Some members of the deep green camp may have been emboldened by the call and the suggestion of closer ties with a possibly more ideologically-motivated ally in the Republicans, which could result in greater pressure on Tsai to “do more.” However, for the majority of Taiwanese the call was treated with guarded optimism; a welcome sign, undoubtedly, but far too early to indicate a sudden shift in U.S. policy. Very few people treated Trump’s use of the word “Taiwan,” rather than its official designation, the Republic of China, as anything other than convenient shorthand. The Taiwanese are above all pragmatic and conscious, after decades of isolation, that the road to full recognition as a sovereign state will be a long one.
Politicians from the opposition Kuomintang (KMT) and People First Party (PFP) also welcomed the call, if perhaps begrudgingly among KMT officials who certainly wished such a breakthrough, if we can call it that, had occurred when KMT President Ma, who claimed U.S.-Taiwan relations were at their best under his watch, was in office. Given the favorable response by the Taiwanese public, and tempting though it was to depict Tsai’s gamble as irresponsible, it would have been difficult, if not politically suicidal, for anyone in the opposition camp to denounce the call.
Thus, from a domestic standpoint, the call’s immediate repercussions were likely to boost Tsai’s image with the public as her honeymoon period comes to a close and her support ratings drop accordingly.
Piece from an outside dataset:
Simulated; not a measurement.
{"formula": "C6H18I4N2Pb", "space_group": "P2_1/c", "property": "spin–orbit splittings at the band edges", "method": {"name": "r²SCAN with spin–orbit coupling", "program": "dft", "known_error": "In our tests on 11 semiconductors with no atom heavier than tellurium, r²SCAN's split-off energies were typically 5% under the measured ones (in Carrier and Wei, arXiv:cond-mat/0403409), while its gaps are usually too narrow, and its spin splittings have had only one test against measurement (Sakano et al., arXiv:1205.3005)."}, "notes": ["The bands, and so the gap, were made self-consistent with spin–orbit coupling, with no atom moved.", "The crystal has an inversion, which with time reversal keeps every level twofold, so no band's spins are split.", "Coordinates of k are in the reciprocal axes of the conventional cell.", "The remaining notes are on the crystal's structure and ground state.", "Without spin–orbit coupling, the gap in r²SCAN+rVV10 of a halide of Tl or Pb is typically about 10% too narrow.", "With spin–orbit coupling a gap in r²SCAN+rVV10 is usually too narrow, so it needn't be nearer the real one than the gap without."], "caution": "The crystal's structure or ground state is in some doubt; see the notes after the results.", "values": {"r²SCAN_gap_without_the_coupling_eV": 2.52, "r²SCAN_gap_with_the_coupling_eV": 1.76, "valence_top_at": "zone-boundary point k = (0.5, 0, 0)", "conduction_bottom_at": "Γ", "valence_spin_splitting_meV": 0, "valence_spin_splitting_coefficient_α_eV_Å": 0, "conduction_spin_splitting_meV": 0, "conduction_spin_splitting_coefficient_α_eV_Å": 0}, "structure": {"cell": {"a": 11.605, "b": 8.349, "c": 9.054, "beta": 107.35}, "sites": [["N", "4e", 0.2447, 0.0051, 0.6767], ["H", "4e", 0.1764, 0.538, 0.0843], ["H", "4e", 0.211, 0.0245, 0.7683], ["H", "4e", 0.2693, 0.1164, 0.6457], ["H", "4e", 0.3105, 0.7223, 0.251], ["H", "4e", 0.3426, 0.6909, 0.9965], ["H", "4e", 0.4115, 0.5625, 0.3281], ["H", "4e", 0.3853, 0.0959, 0.4821], ["H", "4e", 0.4798, 0.7214, 0.1413], ["H", "4e", 0.4918, 0.5846, 0.8478], ["Pb", "2a", 0, 0, 0], ["C", "4e", 0.3479, 0.6105, 0.223], ["C", "4e", 0.4069, 0.6346, 0.0966], ["C", "4e", 0.4582, 0.0178, 0.5486], ["I", "4e", 0.0529, 0.6836, 0.8276], ["I", "4e", 0.2805, 0.0825, 0.0798]], "relaxed_in": "r²SCAN+rVV10", "starting_structure": "a measured one from the Crystallography Open Database"}, "ground_state": {"method": "r²SCAN+rVV10", "program": "dft", "energy_above_hull_meV_per_atom": 42, "magnetic_order": "none"}, "notes_on_the_results": {"notes": ["Without the coupling, neither edge is a threefold level that lies clear of the other bands, so no split-off energy is given.", "The remaining notes are on the crystal's structure and ground state.", "The ground state's band edges weren't searched for again with spin–orbit coupling, so its gap with that may be too wide."]}, "run_times": {"this_property": ["r²SCAN single point, 2 runs (62 atoms): 9 s (12 k-points) and 16 s (48 k-points) on 16 vCPUs (AMD EPYC).", "r²SCAN single point with band energies, 2 runs (62 atoms, 12 k-points): 18 s (bands at 22 k-points) and 46 s (bands at 60 k-points) on 16 vCPUs (AMD EPYC).", "r²SCAN+SOC single point with band energies (62 atoms, 12 k-points, with a search for the band edges over many further k-points): 36 s on 16 vCPUs (AMD EPYC).", "Together these used 33 vCPU-minutes."]}}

Said Hu Wen-chi, deputy director of the KMT’s Culture and Communications Committee: “The KMT welcomes the call and appreciates the United States’ support for Taiwan.” Hu nevertheless suggested Taiwan’s National Security Council evaluate the exchange to determine whether it was a mere courtesy call or the first steps of a tuning point in U.S.-Taiwan relations.
Even KMT chairperson Hung Hsiu-chu, Beijing’s favorite in the 2016 elections (before she was replaced as her party’s nominee) and a strong proponent of closer ties with China, had positive things to say about the call. As long as the development was “good for Taiwan,” she said, she was “pleased to see there is good communication between Taiwan and the United States,” adding that continued U.S. support for Taiwan was “a good thing.”
A few lonely voices in the KMT nevertheless tried to raise questions about the nature of the call and perhaps remove some of the shine off Tsai’s performance. Echoing Hung’s call for more transparency on the call, Lee Yan-hsiu, deputy secretary-general of the KMT caucus, hinted that Tsai and Trump “may” have discussed — with no shred of evidence that this was the case — lifting a ban on the import of U.S. pork containing the food additive ractopamine, a political hot potato, to mix edibles, between parties in Taiwan and an impediment, according to Washington, to closer economic ties with the United States.
Nevertheless, despite questions on such trivial matters, added to speculation that Trump may have agreed to take the call in order to secure a hotel deal in northern Taiwan (if money were the sole determinant of his decisions, he can make a lot more of that in China), nobody seemed to dispute the fundamental positives of the call. The response among politicians, as stated above, stemmed largely from the widely popular reception to the unprecedented call taking place and the dignity that this hugely symbolic development gave to a people who have long strived for their rightful place among the community of nations.